PCA is based on Singular Value Decomposition (SVD) and transforms the data into another coordinate system subspace with linearly uncorrelated coordinates by using the variance as score function, hence, maximizing the retained variance of the data. As described in Sect. 2.1, recorded side-channel measurements are cut into trace-segments corresponding to exponent bits. This leads to the real matrix \(\varvec{M}\) of measurement data, with the shape \(n\times l\) for every probe (see Sect. 2.1). The SVD of \(\varvec{M}= U* \varSigma *V^*\) and the transformation into the orthogonal subspace of \(\varvec{M}\) equals \(U*\varSigma \). This matrix \(U*\varSigma \) consists of column vectors \((\varvec{PC_1}, ..., \varvec{PC_r})\) with r being the number of row-vectors and \(\varvec{PC_j}\) being a column-vector of shape \(n\times 1\), which is called a principal component. The maximum number of components equals the number of trace-segments \(n\) of the original data, \(\max |PC| = \min (n, l)\), because the segment-length \(l\) is usually much larger than \(n\). After applying PCA, the components are ordered by their variance which can be found in the diagonal matrix \(\varSigma \). In our experiments, we normalize the variances of the principal components to one, i.e. we directly use \(\varvec{M}_{\mathrm {PCA}}=U\) instead of \(U*\varSigma \). Before applying PCA, we removed the mean of every trace-segment as a standard measure.

Task instructions - According to the passage on PCA above, what was removed from every trace-segment before PCA was applied?

Data shown -

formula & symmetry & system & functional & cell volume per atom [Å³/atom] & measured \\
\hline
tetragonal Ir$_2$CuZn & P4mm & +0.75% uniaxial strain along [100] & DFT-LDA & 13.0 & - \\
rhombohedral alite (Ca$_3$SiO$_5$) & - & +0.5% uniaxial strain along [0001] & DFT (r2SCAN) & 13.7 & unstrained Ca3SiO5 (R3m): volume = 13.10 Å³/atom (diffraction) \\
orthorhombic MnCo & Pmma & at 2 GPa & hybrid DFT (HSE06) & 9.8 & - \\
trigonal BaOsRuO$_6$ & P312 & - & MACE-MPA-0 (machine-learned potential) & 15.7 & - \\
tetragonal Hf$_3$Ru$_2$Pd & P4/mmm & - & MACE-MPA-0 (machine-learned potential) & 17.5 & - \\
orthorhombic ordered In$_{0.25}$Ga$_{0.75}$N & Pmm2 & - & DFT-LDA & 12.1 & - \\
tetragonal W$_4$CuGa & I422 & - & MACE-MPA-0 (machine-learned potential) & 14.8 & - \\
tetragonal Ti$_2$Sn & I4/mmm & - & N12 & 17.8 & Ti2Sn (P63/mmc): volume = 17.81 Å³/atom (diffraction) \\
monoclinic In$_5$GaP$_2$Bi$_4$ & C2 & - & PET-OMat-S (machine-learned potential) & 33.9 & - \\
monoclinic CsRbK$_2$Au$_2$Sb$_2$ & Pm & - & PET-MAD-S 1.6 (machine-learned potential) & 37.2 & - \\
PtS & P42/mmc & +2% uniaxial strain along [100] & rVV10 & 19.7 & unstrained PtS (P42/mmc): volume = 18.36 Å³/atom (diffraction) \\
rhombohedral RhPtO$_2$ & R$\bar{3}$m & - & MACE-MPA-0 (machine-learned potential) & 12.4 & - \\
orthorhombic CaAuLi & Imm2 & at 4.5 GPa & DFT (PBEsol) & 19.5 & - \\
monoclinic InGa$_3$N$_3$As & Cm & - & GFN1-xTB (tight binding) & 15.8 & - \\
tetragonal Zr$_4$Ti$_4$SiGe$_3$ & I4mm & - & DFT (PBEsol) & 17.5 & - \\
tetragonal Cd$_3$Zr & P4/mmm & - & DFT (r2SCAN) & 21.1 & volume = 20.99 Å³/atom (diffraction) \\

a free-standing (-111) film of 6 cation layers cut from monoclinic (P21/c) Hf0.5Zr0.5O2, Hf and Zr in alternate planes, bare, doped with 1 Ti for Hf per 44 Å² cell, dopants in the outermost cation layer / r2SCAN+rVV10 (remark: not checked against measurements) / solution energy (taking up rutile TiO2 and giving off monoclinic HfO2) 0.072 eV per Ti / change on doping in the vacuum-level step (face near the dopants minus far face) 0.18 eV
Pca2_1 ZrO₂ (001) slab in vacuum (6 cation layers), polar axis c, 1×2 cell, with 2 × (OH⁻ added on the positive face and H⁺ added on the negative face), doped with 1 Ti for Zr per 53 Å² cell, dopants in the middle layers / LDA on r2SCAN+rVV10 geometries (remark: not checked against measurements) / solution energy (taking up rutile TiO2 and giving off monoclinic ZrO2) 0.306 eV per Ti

* * *

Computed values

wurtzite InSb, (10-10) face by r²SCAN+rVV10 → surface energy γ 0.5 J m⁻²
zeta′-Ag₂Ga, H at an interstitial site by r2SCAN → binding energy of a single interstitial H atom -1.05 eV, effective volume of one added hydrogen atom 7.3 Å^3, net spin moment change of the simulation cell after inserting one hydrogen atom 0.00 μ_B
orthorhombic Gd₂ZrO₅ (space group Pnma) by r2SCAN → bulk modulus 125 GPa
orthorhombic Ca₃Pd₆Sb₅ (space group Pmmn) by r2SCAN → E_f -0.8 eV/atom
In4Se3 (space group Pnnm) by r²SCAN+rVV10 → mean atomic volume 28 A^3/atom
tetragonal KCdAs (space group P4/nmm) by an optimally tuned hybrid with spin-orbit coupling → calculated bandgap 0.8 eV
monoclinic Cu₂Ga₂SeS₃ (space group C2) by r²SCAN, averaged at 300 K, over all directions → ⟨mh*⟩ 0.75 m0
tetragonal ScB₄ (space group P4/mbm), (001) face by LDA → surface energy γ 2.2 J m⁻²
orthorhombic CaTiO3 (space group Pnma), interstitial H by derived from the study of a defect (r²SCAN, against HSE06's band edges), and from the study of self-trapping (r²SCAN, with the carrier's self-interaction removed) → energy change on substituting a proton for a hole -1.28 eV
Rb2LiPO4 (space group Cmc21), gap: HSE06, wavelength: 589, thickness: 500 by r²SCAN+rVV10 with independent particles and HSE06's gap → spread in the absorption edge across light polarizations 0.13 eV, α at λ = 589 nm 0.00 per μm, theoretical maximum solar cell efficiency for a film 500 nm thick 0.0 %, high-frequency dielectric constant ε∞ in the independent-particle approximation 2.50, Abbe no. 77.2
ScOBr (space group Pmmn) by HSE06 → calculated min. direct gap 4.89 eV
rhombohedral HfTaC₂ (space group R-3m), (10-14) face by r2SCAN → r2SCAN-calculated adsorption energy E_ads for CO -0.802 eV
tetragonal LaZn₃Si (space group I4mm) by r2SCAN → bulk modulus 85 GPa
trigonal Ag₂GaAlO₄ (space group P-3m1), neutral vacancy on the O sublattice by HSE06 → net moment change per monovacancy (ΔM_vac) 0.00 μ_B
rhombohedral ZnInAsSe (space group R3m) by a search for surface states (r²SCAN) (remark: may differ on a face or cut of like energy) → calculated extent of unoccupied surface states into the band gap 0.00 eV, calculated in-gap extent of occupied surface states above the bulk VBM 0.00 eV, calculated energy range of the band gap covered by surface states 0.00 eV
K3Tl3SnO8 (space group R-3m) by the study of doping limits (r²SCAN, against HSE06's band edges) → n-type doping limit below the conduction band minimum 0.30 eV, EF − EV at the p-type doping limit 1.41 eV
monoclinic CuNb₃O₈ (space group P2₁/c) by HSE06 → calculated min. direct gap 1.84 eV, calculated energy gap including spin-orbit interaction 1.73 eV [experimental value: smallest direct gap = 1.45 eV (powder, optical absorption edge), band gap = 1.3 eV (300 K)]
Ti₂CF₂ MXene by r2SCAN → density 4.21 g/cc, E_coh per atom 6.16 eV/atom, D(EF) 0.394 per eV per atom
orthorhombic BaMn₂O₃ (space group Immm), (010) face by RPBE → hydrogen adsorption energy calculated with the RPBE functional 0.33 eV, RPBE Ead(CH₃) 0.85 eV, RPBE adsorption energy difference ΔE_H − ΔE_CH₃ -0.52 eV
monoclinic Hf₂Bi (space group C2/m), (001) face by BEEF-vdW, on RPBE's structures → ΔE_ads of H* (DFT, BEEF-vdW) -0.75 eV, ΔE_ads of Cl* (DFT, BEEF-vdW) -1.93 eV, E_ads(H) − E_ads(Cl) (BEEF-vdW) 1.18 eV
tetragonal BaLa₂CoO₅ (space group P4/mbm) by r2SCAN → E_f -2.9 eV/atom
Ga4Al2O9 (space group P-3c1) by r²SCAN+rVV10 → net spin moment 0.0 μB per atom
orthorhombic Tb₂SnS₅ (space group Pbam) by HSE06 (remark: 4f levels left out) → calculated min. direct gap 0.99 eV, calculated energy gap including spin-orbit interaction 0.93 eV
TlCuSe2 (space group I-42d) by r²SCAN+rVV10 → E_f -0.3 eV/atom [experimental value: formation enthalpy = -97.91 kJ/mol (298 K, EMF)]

--

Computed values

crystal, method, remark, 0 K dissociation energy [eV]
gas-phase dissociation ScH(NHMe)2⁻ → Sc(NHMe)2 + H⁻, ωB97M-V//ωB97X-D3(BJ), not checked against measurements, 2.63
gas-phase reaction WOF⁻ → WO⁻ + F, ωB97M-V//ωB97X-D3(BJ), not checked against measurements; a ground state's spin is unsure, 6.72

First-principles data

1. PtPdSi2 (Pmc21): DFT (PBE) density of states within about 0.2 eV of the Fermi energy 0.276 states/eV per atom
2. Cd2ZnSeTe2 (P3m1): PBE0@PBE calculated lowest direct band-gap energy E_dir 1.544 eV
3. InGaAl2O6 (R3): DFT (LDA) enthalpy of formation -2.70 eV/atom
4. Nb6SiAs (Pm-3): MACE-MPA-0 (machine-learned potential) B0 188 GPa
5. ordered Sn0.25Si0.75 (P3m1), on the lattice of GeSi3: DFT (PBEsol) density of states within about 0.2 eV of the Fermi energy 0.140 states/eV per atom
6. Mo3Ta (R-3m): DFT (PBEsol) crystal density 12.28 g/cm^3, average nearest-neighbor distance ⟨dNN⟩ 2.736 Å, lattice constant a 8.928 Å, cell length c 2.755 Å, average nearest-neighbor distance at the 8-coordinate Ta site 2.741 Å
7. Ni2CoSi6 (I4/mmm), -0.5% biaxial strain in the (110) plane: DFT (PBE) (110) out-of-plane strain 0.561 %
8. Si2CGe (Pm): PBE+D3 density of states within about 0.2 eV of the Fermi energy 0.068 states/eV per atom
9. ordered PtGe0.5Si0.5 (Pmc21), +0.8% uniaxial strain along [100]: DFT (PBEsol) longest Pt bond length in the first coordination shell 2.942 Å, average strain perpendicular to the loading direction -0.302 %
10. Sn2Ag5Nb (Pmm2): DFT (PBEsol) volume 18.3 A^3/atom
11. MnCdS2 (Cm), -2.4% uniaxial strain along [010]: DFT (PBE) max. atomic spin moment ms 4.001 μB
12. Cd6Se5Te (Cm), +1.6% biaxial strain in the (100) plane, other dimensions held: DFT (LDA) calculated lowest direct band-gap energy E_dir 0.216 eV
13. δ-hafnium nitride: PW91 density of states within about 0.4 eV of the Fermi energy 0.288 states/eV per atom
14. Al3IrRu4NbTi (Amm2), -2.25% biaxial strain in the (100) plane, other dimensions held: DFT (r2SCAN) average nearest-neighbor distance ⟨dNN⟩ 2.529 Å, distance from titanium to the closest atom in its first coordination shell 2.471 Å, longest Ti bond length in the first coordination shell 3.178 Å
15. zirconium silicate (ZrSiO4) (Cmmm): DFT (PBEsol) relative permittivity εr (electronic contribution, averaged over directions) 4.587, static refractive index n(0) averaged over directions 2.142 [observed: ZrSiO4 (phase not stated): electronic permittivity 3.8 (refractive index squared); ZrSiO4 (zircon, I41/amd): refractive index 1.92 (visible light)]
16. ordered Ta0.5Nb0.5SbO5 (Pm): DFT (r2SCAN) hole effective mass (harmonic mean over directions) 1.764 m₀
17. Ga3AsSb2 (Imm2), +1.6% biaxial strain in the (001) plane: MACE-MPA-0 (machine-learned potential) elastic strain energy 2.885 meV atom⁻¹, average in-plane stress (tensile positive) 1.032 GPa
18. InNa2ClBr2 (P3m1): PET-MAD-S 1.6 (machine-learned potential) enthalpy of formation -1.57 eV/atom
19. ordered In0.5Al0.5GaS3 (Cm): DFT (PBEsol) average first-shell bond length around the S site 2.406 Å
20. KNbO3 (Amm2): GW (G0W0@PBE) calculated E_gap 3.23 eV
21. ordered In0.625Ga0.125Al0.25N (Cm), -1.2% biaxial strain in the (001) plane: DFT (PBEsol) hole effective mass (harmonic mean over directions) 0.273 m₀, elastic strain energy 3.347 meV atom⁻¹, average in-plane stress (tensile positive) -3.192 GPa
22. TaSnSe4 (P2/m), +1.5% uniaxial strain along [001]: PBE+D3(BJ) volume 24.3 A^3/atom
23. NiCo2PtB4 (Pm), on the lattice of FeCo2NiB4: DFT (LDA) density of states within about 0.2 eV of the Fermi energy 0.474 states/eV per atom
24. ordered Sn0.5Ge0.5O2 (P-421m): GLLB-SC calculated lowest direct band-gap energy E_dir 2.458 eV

Response area - Its mean.